Secondly, the share price could increase above the price you invested in. This is called capital appreciation. Say you invested $100 into Company X at $1 per share, and 3 months later Company X’s share price is $2, you’ve just made yourself $100 dollars. That’s capital appreciation. Keep in mind that companies share prices can fall as quickly as it rises. Finally, ensuring you’re not overpaying for a stock is key to protecting your capital.
2. Investing in stocks is not as scary as everyone says
Stocks receive a lot of negative press, but they’ve actually proven to provide steady returns over the long term. Market Index says that from 1900-2018 in Australia, the All Ordinaries Index, which tracks the average returns of Australia’s largest 500 Companies has achieved an average annual compounded rate of return of 13.1%. Over in the U.S, Investopedia says the S&P 500 Index has achieved a similar return of roughly 10% per annum from 1926 – 2018. So how does that compare to Property investing? From 1993-2018 the Australian Property market delivered an average annual growth rate of 6.8% & 5.9% for houses & units respectively according to CoreLogic. In short, Australian and U.S. stock have performed better than Australian property generally.
Sadly, it’s common for generational curses to embed subconscious beliefs into us. They start with people passing them to us and then we pass them to others. As a result, we never learn to invest in the share market because we’re told it’s too risky. Granted, the stock market does come with its risk, but like anything, “risk comes from not knowing what you’re doing” – Warren E. Buffett.

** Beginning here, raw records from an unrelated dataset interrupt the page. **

Relaxed structures: FrRb2TaTe4

The Rb and Fr atoms of FrRb2TaTe4 were arranged in different patterns on the sites that they share. All patterns used one cell of 16 atoms with 6 of these sites, and the atoms and the lattice relaxed.

FrRb2TaTe4 (I-42m), I-42m order, relaxed in PBEsol (VASP):
{"group": "I-42m", "cell": {"a": 8.71, "c": 9.226}, "sites": [["Fr", "2a", 0, 0, 0], ["Rb", "4c", 0, 0.5, 0], ["Ta", "2b", 0, 0, 0.5], ["Te", "8i", 0.1733, 0.1733, 0.3361]]}

FrRb2TaTe4 (P-42m), P222 order with 67% unlike pairs, relaxed in PBEsol (VASP):
{"group": "P-42m", "cell": {"a": 8.992, "c": 8.699}, "sites": [["Fr", "2e", 0, 0.5, 0], ["Rb", "1c", 0, 0, 0.5], ["Rb", "1d", 0.5, 0.5, 0], ["Rb", "2f", 0, 0.5, 0.5], ["Ta", "1a", 0, 0, 0], ["Ta", "1b", 0.5, 0.5, 0.5], ["Te", "4n", 0.1665, 0.1665, 0.1761], ["Te", "4n", 0.3304, 0.3304, 0.671]]}

FrRb2TaTe4 (P-42m), P222 order with 67% unlike pairs, relaxed in r2SCAN (VASP):
{"group": "P-42m", "cell": {"a": 9.17, "c": 8.864}, "sites": [["Fr", "2e", 0, 0.5, 0], ["Rb", "1c", 0, 0, 0.5], ["Rb", "1d", 0.5, 0.5, 0], ["Rb", "2f", 0, 0.5, 0.5], ["Ta", "1a", 0, 0, 0], ["Ta", "1b", 0.5, 0.5, 0.5], ["Te", "4n", 0.1635, 0.1635, 0.1742], ["Te", "4n", 0.3332, 0.3332, 0.6686]]}

FrRb2TaTe4 (P-42c), P222 order with 33% unlike pairs, relaxed in PBEsol (VASP):
{"group": "P-42c", "cell": {"a": 8.978, "c": 8.694}, "sites": [["Fr", "2c", 0.5, 0.5, 0.25], ["Rb", "2a", 0, 0, 0.25], ["Rb", "2b", 0, 0.5, 0.75], ["Ta", "2d", 0, 0.5, 0.25], ["Te", "8n", 0.164, 0.3274, 0.0762]]}

FrRb2TaTe4 (P-42c), P222 order with 33% unlike pairs, relaxed in r2SCAN (VASP):
{"group": "P-42c", "cell": {"a": 9.155, "c": 8.861}, "sites": [["Fr", "2c", 0.5, 0.5, 0.25], ["Rb", "2a", 0, 0, 0.25], ["Rb", "2b", 0, 0.5, 0.75], ["Ta", "2d", 0, 0.5, 0.25], ["Te", "8n", 0.1608, 0.3301, 0.0784]]}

The barriers that limit our potential as investors can be broken. It’s simply a matter of finding the courage to identify them and act.
3. You don’t need a lot of cash to invest in stocks
We’ve all heard the age-old story. Go to university, get a solid job, save for a deposit and get into the property market ASAP. Sounds like a great plan on paper. But unless you’ve been living under a rock for the past 10 years, you’ll have noticed it’s getting tougher than ever for young Australians to get into property. This is mainly a result of the huge growth in property valuations, which hasn’t corresponded with wage growth.
Considering it’s taking longer than ever to save for a deposit on a property, you should be educating yourself on other proven investment vehicles like the share market to fast track the process of building a solid asset base, which can be used to fund the purchase of more assets.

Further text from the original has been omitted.